The term carat is used to express the weight of a diamond. Weight is also often referred to as points. A 1-carat diamond is equal to 100 ‘points’. A ¾- carat diamond equals 75 ‘points’.
Diamond clarity refers to the inclusions that are naturally part of the internal diamond structure. All clarity grading is done under 10X magnification.
IF (Internally Flawless) – Slight external blemishes, but no internal flaws.
VVS1, VVS2 (Very Very Slightly Included) - Minute inclusions difficult to observe under magnification and not visible to the naked eye.
VS1, VS2 (Very Slightly Included) - Minor inclusions under magnification but not visible to the naked eye.
SI1, SI2 (Slightly Included) - Noticeable inclusions under magnification, but generally not visible to the naked eye. A good clarity to be searching for when balancing quality with cost.
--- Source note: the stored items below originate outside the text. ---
1. B2Cu3HfP2 in P63/mmc: ML-r2SCAN E_f -0.33 eV atom⁻¹
2. B2NO5SiY in Cmce: ML-HSE06 estimated electronic band gap 6.05 eV
3. amorphous (HfO2)0.584(SiO2)0.281(Al2O3)0.081(BaO)0.054: ML-r2SCAN with HSE06's shift (remark: a learned potential made the glass; this method failed a lab check) estimated E_Tauc 5.82 eV
4. 1L-MoSi2N4 in contact with TaC(100): ML-r2SCAN+rVV10 with HSE06 band edges (remark: this method failed a lab check) barrier height ΦBn 0.01 eV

formula	space group	functional	result
Na₂UB₂O₇	C2/c	ML-r2SCAN shifted to the HSE06 gap	limiting efficiency of a 0.5-micrometre-thick solar cell based on the direct absorption spectrum 0.0 %
Sr₂VZn₄Ga₃	P-4m2	ML-r2SCAN meta-GGA	ρ0λ product 28.4 ×10⁻¹⁶ Ω m²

# Learned estimates of DFT results for known or invented materials (not simulated directly)

- Fr2Rb6Na2Np4Te13 in P-1, diffusion of interstitial Np, ion charge: 2, path: the easiest: ML-r2SCAN on a learned potential's paths activation energy for migration 1.08 eV
- γ-magnesium orthogermanate, Mg diffusion via vacancies, ion charge: 2, path: the easiest: ML-HSE06 on a learned potential's paths activation energy for migration 0.77 eV
- Ba2SnSb2 in P4_32_12, diffusion of interstitial Sb, path: the easiest: ML-r2SCAN+rVV10 on a learned potential's paths activation energy for migration 0.46 eV
- orthorhombic copper zinc silicon selenide, Cu diffusion via vacancies, ion charge: 1, path: the easiest: ML-r2SCAN on a learned potential's paths activation energy for migration 0.84 eV
- WRh7 in P-6m2, Rh diffusion via vacancies, path: the easiest: ML-r2SCAN on a learned potential's paths activation energy for migration 1.77 eV
- Ga7BP8 in F-43m, diffusion of interstitial B, ion charge: 3, path: the easiest: ML-r2SCAN on a learned potential's paths activation energy for migration 1.29 eV
- CaB2C6 in Cmmm, B diffusion via vacancies, path: the easiest: ML-r2SCAN on a learned potential's paths activation energy for migration 1.85 eV
- ordered Mg0.75Hg0.25Te in P-43m, diffusion of interstitial Te, path: the easiest: ML-HSE06 on a learned potential's paths activation energy for migration 0.37 eV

| compound | symmetry | system | functional | remark | result |
|---|---|---|---|---|---|
| rhombohedral NaLuS₂(10-14)/scheelite-type SrZnF₄(001) interface | - | - | ML-r2SCAN+rVV10 with HSE06 band edges | - | E_v(film) - E_v(substrate) 4.35 eV |
| amorphous Zr50Sr29La21 oxide | - | - | ML-r2SCAN+rVV10 | a learned potential made the glass | elastic modulus 90 GPa |
| K₂TiP₂ | Ibam | (110) slab | ML-r2SCAN+rVV10 | - | ionization potential (IP) 2.24 eV |
| PaAs₂Ge | P4/mmm | - | ML-r²SCAN | - | ΔE_f -0.60 eV per atom |
| Ba₂MgGa₂P₄ | C2/m | La-for-Ba substitution | ML-r2SCAN with HSE06 band edges | further charges may be stable | donor level (+/0) above E_v 0.87 eV |
| Sr₆MoRh₃O₁₃ | Pm | - | ML-r²SCAN | without LO-TO splitting | highest-frequency Γ mode without LO–TO splitting 736 cm-1 |
| rhombohedral RbErS₂(10-11) with a cubic CdS(110) overlayer, fit 2 | - | - | ML-r2SCAN+rVV10 | this method failed a lab check | work of separation 0.51 J/m² |
| C₅₃O | R3m | (12-32) slab | ML-r²SCAN | - | γ_surf 3.75 J/m² |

Neural-network predictions for materials that may not exist (not first-principles results):

| Crystal | Space group | Case | Method | Remark | Result |
|---|---|---|---|---|---|
| Hf₇MgH₄O₁₃ | P4/nmm, #129 | temp. 300 K | ML-r²SCAN | - | frequency below which heat is carried (90%) 176 cm-1 |
| half-Heusler DyNiSb(110) with an orthorhombic InBr(010) overlayer | - | - | ML-r²SCAN+rVV10 with HSE06 band edges | 4f levels left out | conduction offset (film less substrate) 0.1 eV |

Task: estimate the ML-r²SCAN+rVV10 result for non-crystalline La0.56Ti0.36Hf0.08O1.72 (remark: a learned potential made the glass).
Answer: Young's modulus E 94 GPa

Task: estimate the ML-r2SCAN meta-GGA result for TiPt5Si (Cmcm).
Answer: formation energy per atom -0.82 eV/atom

Q: What does ML-r²SCAN+rVV10 give for the ThS3 bilayer (remark: this method failed a lab check)?
A: The work of separation W_sep is 0.279 J/m².

Q: What does ML-r2SCAN meta-GGA give for a neutral Va_O center in double perovskite ZrMgLa2O6 (under oxygen-rich conditions)?
A: The E_f is 7.01 eV.

Q: What does ML-HSE06 hybrid DFT give for interstitial N in Li2MnN2 (P-3m1) (remark: further charges may be stable)?
A: The (0/-) CTL above the VBM is 1.52 eV.

Task: estimate the ML-r2SCAN meta-GGA result for orthorhombic MgNa2Po2 (Ibam).
Answer: hole mass 1.00 m_0

Task: estimate the ML-r2SCAN meta-GGA result for a dilute Sc solute in Au (Fm-3m).
Answer: solution energy E_sol (elemental solute reference) -2.52 eV

Q: What does ML-HSE06 with spin–orbit coupling give for In0.6875Ga0.3125P/Si on In0.375Al0.625As(001) (remark: this method failed a lab check)?
A: The VBM of In0.6875Ga0.3125P relative to Si is -0.35 eV.

Task: estimate the ML-r²SCAN with HSE06 band edges result for the WSi2/Ge(100) interface (remark: this method failed a lab check).
Answer: ΦBn 0.63 eV

Task: estimate the ML-r²SCAN with HSE06's shift result for amorphous Zr71Fe29 oxynitride with 32% N (remark: a learned potential made the glass; this method failed a lab check).
Answer: estimated Tauc gap 3.20 eV

Q: What does ML-r2SCAN meta-GGA give for trigonal Ru2CaLiSb2 (P-3m1)?
A: The Drude plasma frequency calculated with r2SCAN is 3.82 eV.

Task: estimate the ML-r2SCAN meta-GGA result for a (111)-oriented surface of double perovskite MnNiNd2O6 (remark: 4f levels left out).
Answer: ionization potential (IP) 5.91 eV

Q: What does ML-r2SCAN meta-GGA give for a (011)-oriented surface of triclinic AgCuF4 (P-1) (from the bulk band edges)?
A: The ionization potential (IP) is 7.84 eV.

Task: estimate the ML-HSE06 hybrid DFT result for triclinic Mn6MgSr8O20 (P1).
Answer: estimated electronic band gap 2.90 eV

Q: What does ML-r²SCAN+rVV10 give for a Rh(001)/N-terminated Ta2N(−12−11) stack (remark: this method failed a lab check)?
A: The W_sep is 4.66 J/m².

Task: estimate the ML-r²SCAN+rVV10 result for monolayer PtS2 in contact with Ta(111).
Answer: Wad (unrelaxed) 6.67 J/m²

Q: What does ML-r2SCAN meta-GGA give for tetragonal MgSrO2 (P4/mmm) (remark: without LO-TO splitting)?
A: The ω_max(Γ) is 476 cm^-1.

Task: estimate the ML-r²SCAN+rVV10 result for non-crystalline Ge0.2Si0.22As0.23S0.35 (remark: a learned potential made the glass).
Answer: Young's modulus E 32.3 GPa

Q: What does ML-HSE06 hybrid DFT give for an Al_Mg center in orthorhombic MgCa2As2 (Cmc2_1) (remark: further charges may be stable)?
A: The (+/0) CTL above the VBM is 1.89 eV.

Task: estimate the ML-r²SCAN, quasi-harmonic to first order result for orthorhombic Ir2MgP (Cmcm).
Answer: direction-averaged linear expansion coefficient αL(300 K) computed with the r2SCAN functional 10.1 ×10⁻⁶ K⁻¹

Task: estimate the ML-RPBE result for a (100)-oriented surface of tetragonal Mg8Ti4Ba (I4/mmm).
Answer: Ead of O using RPBE -2.73 eV

Q: What does ML-r²SCAN+D3 give for non-crystalline Ge0.28As0.39Se0.33 (remark: a learned potential made the glass)?
A: The energy of formation per atom is -0.02 eV/atom.

Q: What does ML-r2SCAN meta-GGA give for triclinic Pt7In3Al8Sr15 (P-1)?
A: The room-temperature resistivity is 106 μΩ-cm.

Task: estimate the ML-r2SCAN meta-GGA result for a (001)-oriented surface of monoclinic MoTbO4Br (C2/m) (remark: 4f levels left out).
Answer: ionization potential (IP) 7.87 eV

Values estimated by a neural network:

With ML-r2SCAN+rVV10, we obtain for BaTi2F12 [P-1, triclinic] an elastic stiffness constant C44 of 14.0 GPa.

Estimates, from a fitted model

For each compound: ML-estimated lattice parameter [Å]; ML-estimated Young's modulus [GPa]; ML-estimated temperature of fusion [kelvins]; ML-estimated volume per atom [Å³]
cubic La$_{6}$As$_{17}$Ni$_{6}$ (I$\bar{4}$3m) | 9.56 130 1417 20.0
rhombohedral Sr$_{2}$ZnClO$_{2}$ (R$\bar{3}$m) | 4.021 79 1493 19.28
cubic Y$_{3}$SnB (Pm$\bar{3}$m) | 4.884 140 1842 24.0
cubic NaCa$_{4}$(GaN$_{2}$)$_{3}$ (Im$\bar{3}$m) | 7.37 160 1647 13.94
LaPt3Al7 (R-3c) | 8.40 160 1772 17.16
Ca6BN5 (P63/mcm) | 5.946 80 1634 16.34
rhombohedral yttrium iron borate (R32) | 9.49 170 1483 9.82
tetragonal CaCo$_{1.8}$Fe$_{0.2}$As$_{2}$ (I4/mmm) | 3.990 110 1336 16.57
Machine-learning estimates for possibly hypothetical materials.

ML-r2SCAN+rVV10 predicts that KTbS₂ (R-3m) (300 K) has a phonon frequency below which 90% of the heat is carried of 127 cm⁻¹.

I1, I2, I3 (Included) – Obvious inclusions under magnification and visible to the naked eye.
While most people think of diamonds as colorless, only a small percentage of diamonds fall into the truly colorless range and most diamonds do have a tinge of yellow or brownish coloring. The extent of the color determines its color grade. Diamond color grading is done on a scale from D (colorless) to Z (noticeably yellow or brown). Each letter grade represents a range of color, and is a measure of noticeable color. Diamonds graded D-F are considered “colorless” while G-I graded diamonds are considered “near colorless.” The difference between one color grade and the next is very minimal, though side by side comparisons will show differences in color shades.
The final and most intangible element of diamonds is their cut. Cut refers not only to the diamond’s shape, but also how well it is cut within that shape. A diamond’s true sparkle and brilliance is a reflection mostly of the quality of its cut. A diamond that is cut to shallow proportions might make the diamond look larger than its actual weight, but will not provide the same sparkle as a stone cut to more precise angles.
A polished diamond’s beauty lies in its relationship with light. It is reflection and refraction of light, how light strikes the surface, how much light enters the diamond, and in what form light returns to your eye. A diamonds ‘cut quality’ has three major components:
Proportions – the size and angle relationships that exist between the diamond’s facets.
Symmetry – refers to the exactness of the shape and arrangement of facets.
Polish – The smoothness and luster (shine) of the diamond’s facet surfaces. Polish creates scintillation – the dance of light that a diamond displays.
Finding the perfect diamond depends on the importance you place on each of these elements of diamonds and finding the balance that works within your budget.